:: Brief ::
Show the lines of the material that contain the word "ESPRESSO".

:: The records ::

Computed properties of La2FeAlO6 (C2/m)

The starting structure is that of LaAlO3 (Imma), with 1/2 of the Al replaced by Fe in one ordered arrangement.

We optimised the atoms and lattice with plane-wave PBEsol in Quantum ESPRESSO, keeping the symmetry. We then ran PBE+U (VASP; U = 5.3 eV on Fe d) and LAK (VASP) on the result. For comparison we relaxed it with the machine-learned potential PET-OMat-S.

Computing times, on virtual CPUs of a shared server
Method | k-points | One run
PBEsol (Quantum ESPRESSO) | 7×7×7 | 6.3 min on 8 CPUs
PBE+U (VASP) | 7×7×7 | not given
LAK (VASP) | 7×7×7 | not given
PET-OMat-S | n/a | under 1 s on 1 CPU
One run is the wall time to compute the 10-atom cell from scratch, at fixed geometry with those k-points, plus any analysis of its bands, orbitals and charges, which differs between methods.

The spins were started parallel, and another order may lie lower.

Monoclinic, C2/m (No. 12), with a = 9.421 Å, b = 5.428 Å, c = 5.489 Å, β = 125.5°
O 8j (0.462, 0.244, 0.205), 4i (0.257, 0, 0.686)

:: Exercise result ::
We optimised the atoms and lattice with plane-wave PBEsol in Quantum ESPRESSO, keeping the symmetry. We then ran PBE+U (VASP; U = 5.3 eV on Fe d) and LAK (VASP) on the result. For comparison we relaxed it with the machine-learned potential PET-OMat-S.
PBEsol (Quantum ESPRESSO) | 7×7×7 | 6.3 min on 8 CPUs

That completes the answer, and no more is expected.